Saturday, July 11, 2009

communication across the ages

i've gotten back into writing in my paper journal again, as well as in this journal. i fell out of it for over a year, mostly from feeling that i hadn't anything to say which couldn't be shared with the whole world, if i cared to...but now it is useful to have somewhere to put my private thoughts once again. not that they are so very private, mind you, but, well–you know, half the things you say in your head wouldn't be of interest to the general public, and i probably spend too much text already on writing things here that are of interest to no one save myself. but that's a topic on which i've already meditated, and the truth is that i like having both digital and paper options available to me.

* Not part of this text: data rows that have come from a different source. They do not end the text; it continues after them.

| Compound | Symmetry | Case | Theory | Remark | Result | expt. |
|---|---|---|---|---|---|---|
| beta-magnesium molybdate | - | cadmium-for-molybdenum substitution (site 1 of 2), sublattice concentration 1/4 | DFT-HSE06 | - | calculated widest gap in the density of states around EF 3.255 eV; calculated energy separation between the highest filled and lowest empty states 3.255 eV | MgMoO4 (C2/m): optical gap 4.97 eV (the energy at which the edge's Urbach tails converge, from 100 to 500 K, by optical absorption, on a single crystal) |
| ScZr5Ru4 | P4/mmm | Hf substituting for Zr (site 3 of 3), 1 in 20 | PET-MAD-S 1.6 (machine-learned potential) | - | substitution energy -0.30 eV | - |
| Hf2Zr3CrN6 | P-3m1 | Mo substituting for Hf, 1 in 6 | r2SCAN+rVV10 | - | density of states N(E) averaged over approximately EF ± 0.4 eV 0.293 states/eV per atom; spin polarization near EF -6.35 %; largest single-site spin moment (m_max) 2.308 Bohr magnetons | - |
| Rb₂PbTe₂ | Ibam, no. 72 | neutral lead monovacancy, 30-atom cell, μi = μi(pure element) | DFT-PBEsol | - | defect formation enthalpy ΔHf 1.13 eV | - |
| pyrochlore Tl₂Pt₂O₇ | - | germanium-for-thallium substitution, sublattice concentration 1/8 | r2SCAN+SOC | doubtful: it includes the strain energy of another functional's geometry | substitution energy -0.34 eV | - |
| ScBiO₄ (001) | P2/c, no. 13 | d_slab = 5.3 Å | DFT-PBEsol | - | surface energy per unit area 1.18 J/m2 | - |
| ordered InTa₀.₅Nb₀.₅O₄ | P2, no. 3 | - | TM | - | V/N 12.2 Å3/atom | - |
| NbNi₂Al₅ | I4/mmm, no. 139 | - | HISS | - | density of states N(E) averaged over approximately EF ± 0.2 eV 0.170 states/eV per atom | - |
| Fe₂CoAl₄ | I4/mmm, no. 139 | nickel-for-aluminum substitution, sublattice concentration 1/16 | MACE-MPA-0 (machine-learned potential) | - | substitution energy 1.22 eV | - |
| Au3GeSb | P-1 | - | DFT-PBEsol | - | frequency of the lowest Γ-point optical mode (negative values denote imaginary frequencies) 20.13 1/cm | - |
| TiMn₇In | Imm2, no. 44 | - | vdW-DF-cx | doubtful | density of states N(E) averaged over approximately EF ± 0.4 eV 1.088 states/eV per atom; spin polarization near EF 9.21 %; largest single-site spin moment (m_max) 2.761 Bohr magnetons | - |
| NaAg₂SbBr₆ | R3, no. 146 | neutral silver monovacancy (site 2 of 2), supercell size: 30 atoms | DFT-r2SCAN | doubtful: the moment doesn't fit the electron count, so bands are partly filled on this k-mesh | net spin magnetic moment per cell 0.780 Bohr magnetons; largest single-site spin moment (m_max) 0.090 Bohr magnetons | - |
| Pd2Cu3Ga8 | Cmmm | - | PET-OMat-S (machine-learned potential) | doubtful: it relaxed to a cell whose proportions differ from the given one's by over 8% | K0 82 GPa | - |
| Ru2NiAg | Cmmm | Ir substituting for Ru, 1 in 18 | DFT-PBEsol | - | density of states N(E) averaged over approximately EF ± 0.4 eV 1.423 states/eV per atom | - |
| Nb₃MoRu₂ (100) | Cmmm, no. 65 | d_slab = 8.9 Å | HISS | - | density of states N(E) averaged over approximately EF ± 0.2 eV 0.528 states/eV per atom | - |
| SrAg₂Al₂ (100) | I4/mmm, no. 139 | d_slab = 6.5 Å | MACE-MPA-0 (machine-learned potential) | - | surface energy per unit area 0.75 J/m2 | - |
| La₄BiAsSe₂ | P2/m, no. 10 | - | MACE-MPA-0 (machine-learned potential) | - | heat of formation -1.66 eV per atom | - |
| Cd₄Zn₂Se₃STe₂ | Cm, no. 8 | - | MACE-MPA-0 (machine-learned potential) | - | K0 40 GPa | - |
| La₄GeSb | - | film with its surfaces parallel to the (001) planes, thickness ≈ 9 Å, indices referred to the ordered cell, As substituted for the outermost Sb | DFT-PBEsol | - | density of states N(E) averaged over approximately EF ± 0.2 eV 1.612 states/eV per atom | - |
| CrSeI | P21/m | S substituting for Se, 1 in 8 | LAK | doubtful: it includes the strain energy of another functional's geometry | substitution energy -0.35 eV | - |
| LaScP₂ | R3̄m, no. 166 | - | OFR2 | - | density of states N(E) averaged over approximately EF ± 0.2 eV 0.120 states/eV per atom | - |
| Gd2Ti2O7 | Fd-3m | La substituting for Gd, 1 in 8 | DFT-PBEsol | - | lattice parameter a 10.16 angstrom; ⟨d⟩ from the doped site to its 2 NNs 2.288 angstrom; change in average atomic volume 1.192 % | - |
| BaInTaO₅ | - | film with its surfaces parallel to the (110) planes, thickness ≈ 11 Å, indices referred to the ordered cell, Ca substituted for the outermost Ba | HISS | - | electron affinity 3.01 eV | - |
| LaRuGe₃ | I4mm, no. 107 | neutral germanium monovacancy (6-fold site), 25-atom cell, μi = μi(pure element) | DFT-PBEsol | - | defect formation enthalpy ΔHf 2.70 eV | - |
| CuHgO₂ (010) | C2/m, no. 12 | d_slab = 4.5 Å | DFT-HSE06 | - | largest single-site spin moment (m_max) 0.304 Bohr magnetons | - |
| Rh₄PdGa₅ | P4/mmm, no. 123 | - | DFT-PBEsol | - | K0 199 GPa | - |
| SnSi11 | Pm | As substituting for Si (site 6 of 11), 1 in 22 | DFT-PBEsol | - | calculated energy separation between the highest filled and lowest empty states 0.000 eV | - |
| NbW₃Se₇Te | P3m1, no. 156 | bismuth-for-tungsten substitution (site 1 of 3), sublattice concentration 1/9 | GFN1-xTB (tight binding) | - | density of states N(E) averaged over approximately EF ± 0.4 eV 0.410 states/eV per atom | - |
| YZr₃N₄ | Pm3̄m, no. 221 | neutral nitrogen monovacancy (next to 6 Zr), supercell size: 32 atoms | v2-sregTM | - | density of states N(E) averaged over approximately EF ± 0.4 eV 0.318 states/eV per atom | - |
| Lu₂Ni₂In (100) | P4/mbm, no. 127 | d_slab = 10.8 Å | r2SCAN+SOC | - | workfunction 3.20 eV | - |
| Ta₂MnFe (110) | Fm3̄m, no. 225 | d_slab = 4.3 Å | r2SCAN+SOC | - | workfunction 4.56 eV | - |
| Li₂TlAsS₄ (100) | I4̄2m, no. 121 | d_slab = 6.6 Å | DFT-r2SCAN | - | ionisation energy 6.27 eV | - |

for one thing, the ease of typing allows my thoughts to flow quickly without losing them while i write. writing by hand takes a little bit more of a process–and yet i do find that i write more creatively sometimes by hand. this is an interesting phenomenon that has been noted both, i believe, in scientific study as well as by the average layperson. i remember reading an article in the atlantic last summer (while i was in the library up in salisbury, ct, while at mt. riga, incidentally) where friedrich nietzche's friends noticed that, upon switching from pen and paper to typewriter, his prose had become terser than ever. 'our writing equipment takes part in the forming of our thoughts.' isn't that fascinating? what have we lost–or gained–then, by the switch from processing our thoughts with writing tool in one hand, to processing them with both sets of fingers touching keys?

that is why i prefer to maintain both, when i can. people should be made to reflect on their thoughts through both mediums, so that nothing is lost in translation, as it were.